- Tether has invested in Parfin to scale institutional USDT use and on-chain settlement in Latin America.
- Parfin provides custody, tokenization and blockchain settlement tools tailored for banks and financial institutions.
- The partnership targets cross-border payments, RWA tokenization and credit markets tied to trade finance and invoicing.
- Parfin operates in Brazil and is registered as a VASP in Argentina; financial terms of the deal were not disclosed.
Tether has made a strategic investment in Latin American crypto infrastructure firm Parfin, a move aimed at pushing institutional adoption of USDT and advancing on-chain settlement across the region. Both companies say the collaboration will help banks and financial institutions migrate more of their workflows to blockchain rails, though the transaction amount was not disclosed.
Positioned as a bridge between traditional finance and digital assets, the partnership focuses on scaling secure, compliant and high-throughput tools that make blockchain-based operations practical in markets where financial infrastructure can be fragmented or limited. The emphasis is on real-world utility—streamlining cross-border flows and enabling tokenization at institutional scale.
What the partnership aims to solve for institutions

At the core, Tether and Parfin want USDT to function as a settlement rail for cross-border payments, the tokenization of real-world assets (RWA), and credit-market workflows linked to trade finance and invoicing. By upgrading how value moves between entities, they aim to reduce friction and latency that often slow institutional transactions.
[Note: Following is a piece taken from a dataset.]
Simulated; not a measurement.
{"formula": "Rb2LiGa3F12", "space_group": "R-3m", "property": "electric field gradients and quadrupole couplings", "method": {"name": "r²SCAN", "program": "dft", "known_error": "In our tests on 74 crystals, 83 quadrupole couplings of various elements lay typically 10% from the measured ones, and within 25% four times in five, though small ones can be far off."}, "notes": ["The gradients are for atoms at rest. Vzz is the tensor's principal value of largest size. A coupling is the size of eQVzz/h, for the isotope's tabulated quadrupole moment Q (Stone, IAEA, INDC(NDS)-0833, 2021). A site's number counts its element's sites in the structure's order.", "The remaining notes are on the crystal's structure and ground state.", "The gap of a halide in r²SCAN is typically 25 to 35% too narrow, by our tests."], "caution": "The crystal's structure or ground state is in some doubt; see the notes after the results.", "values": {"sites": {"Rb": {"Vzz_1e21_V_per_m2": 0.85, "asymmetry": 0.0, "isotope": "87Rb", "quadrupole_coupling_size_MHz": 2.74, "highest_NQR_line_MHz": 1.37}, "Li": {"Vzz_1e21_V_per_m2": 0.028, "asymmetry": 0.0, "isotope": "7Li", "quadrupole_coupling_size_MHz": 0.027, "highest_NQR_line_MHz": 0.013}, "Ga": {"Vzz_1e21_V_per_m2": -9.27, "asymmetry": 0.09, "Vzz_axis": "towards a neighbouring F", "isotope": "69Ga", "quadrupole_coupling_size_MHz": 38.3, "highest_NQR_line_MHz": 19.2}, "F1": {"Vzz_1e21_V_per_m2": 10.7, "asymmetry": 0.42}, "F2": {"Vzz_1e21_V_per_m2": 10.3, "asymmetry": 0.16}}}, "structure": {"cell": {"a": 7.212, "c": 17.223}, "sites": [["Rb", "6c", 0, 0, 0.3657], ["Li", "3a", 0, 0, 0], ["Ga", "9d", 0.5, 0, 0.5], ["F", "18h", 0.1292, 0.8708, 0.1877], ["F", "18h", 0.1355, 0.8645, 0.9366]], "relaxed_in": "r²SCAN", "starting_structure": "a calculated one from the Alexandria database"}, "ground_state": {"method": "r²SCAN", "program": "dft", "energy_above_hull_meV_per_atom": 8, "magnetic_order": "none"}, "notes_on_the_results": {"notes": ["Among the atoms of Ga, Vzz lies along 3 different directions.", "By Löwdin's projections, Ga's p orbital along the axis of Vzz holds 0.38 electrons, and the two across it 0.37 each on average. These counts move charge from anions to cations, so they compare only between sites with like neighbours, and to about 0.03 electron. In our tests an imbalance of under 0.2 electron followed the gradient poorly.", "The remaining notes are on the crystal's structure and ground state.", "The crystal lies 8 meV per atom above another structure of this formula, one built by analogy with a form of Rb₂LiMn₃F₁₂, in space group P-1."]}, "run_times": {"this_property": ["r²SCAN single point with electric field gradients (18 atoms, 175 k-points): 23 s on 4 vCPUs (Intel Xeon).", "r²SCAN single point (18 atoms, 175 k-points): 31 s on 4 vCPUs (Intel Xeon).", "Together these used 3.6 vCPU-minutes."]}}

Parfin contributes modular infrastructure for custody, tokenization and blockchain-based settlement. These building blocks are designed for bank-grade requirements and integrate with existing systems so institutions can adopt on-chain processes without sacrificing control, auditability or operational accuracy.
The companies emphasize a compliance-first approach that supports scalable, secure onboarding of institutional users. This includes policy controls, robust identity and permissioning frameworks, and audit-ready transaction records designed to meet regional and international expectations.
For Tether, the initiative deepens its presence in emerging markets while moving further into the institutional layer of crypto finance. Historically associated with retail usage in high-adoption regions, the company is now targeting bank and enterprise use cases where stable settlement assets can add immediate efficiencies.
Parfin’s footprint and capabilities
Founded in 2019 and operating from London and Rio de Janeiro, Parfin builds enterprise-grade digital asset infrastructure that enables institutions to safeguard assets, issue tokens, and transact on-chain. Its platform is built to plug into legacy environments while offering the controls and uptime financial entities expect.
Parfin has operated in Brazil since 2020 and obtained official registration as a Virtual Asset Service Provider (VASP) in Argentina in October, bolstering its regulated footprint across key Latin American markets. This regulatory positioning provides the foundation to onboard banks and corporates at scale.
The company’s toolset targets use cases such as trade finance, credit markets and institutional payments. Within the Tether collaboration, those modules will be geared toward embedding USDT as a settlement asset in high-value, multi-party flows where speed and finality are critical.
Leadership on both sides has framed the alliance as a way to tighten the bridge between traditional finance and blockchain. Tether’s Paolo Ardoino has highlighted Latin America’s role as a global hotspot for blockchain innovation, while Parfin’s Marcos Viriato described the investment as validation of the firm’s mission to accelerate tokenization and institutional-grade digital asset solutions.
Why Latin America is central to this strategy
Recent industry research points to Latin America recording nearly $1.5 trillion in crypto transactions over the 2022-2025 period, with Brazil leading at around $318.8 billion and Argentina near $93.9 billion. Persistent inflation, currency volatility and the need for affordable remittances have made stablecoins a practical choice for both hedging and daily payments.
For institutions, on-chain rails promise faster settlement, greater transparency and programmable workflows that reduce reconciliation overhead. USDT serves as a familiar dollar-denominated instrument that can move across networks without requiring local USD accounts, a natural fit for cross-border value transfer.
While financial terms of Tether’s investment were not disclosed, the collaboration signals a push to make USDT a standard settlement asset for bank-grade implementations in the region—supporting everything from tokenized receivables to syndicated trade flows and treasury operations.
Bringing together Parfin’s regulated infrastructure and Tether’s liquidity footprint could help normalize on-chain settlement for mainstream institutions in Latin America, opening the door to new credit products, more efficient payments, and broader access to tokenized assets—without compromising the compliance and reliability those organizations require.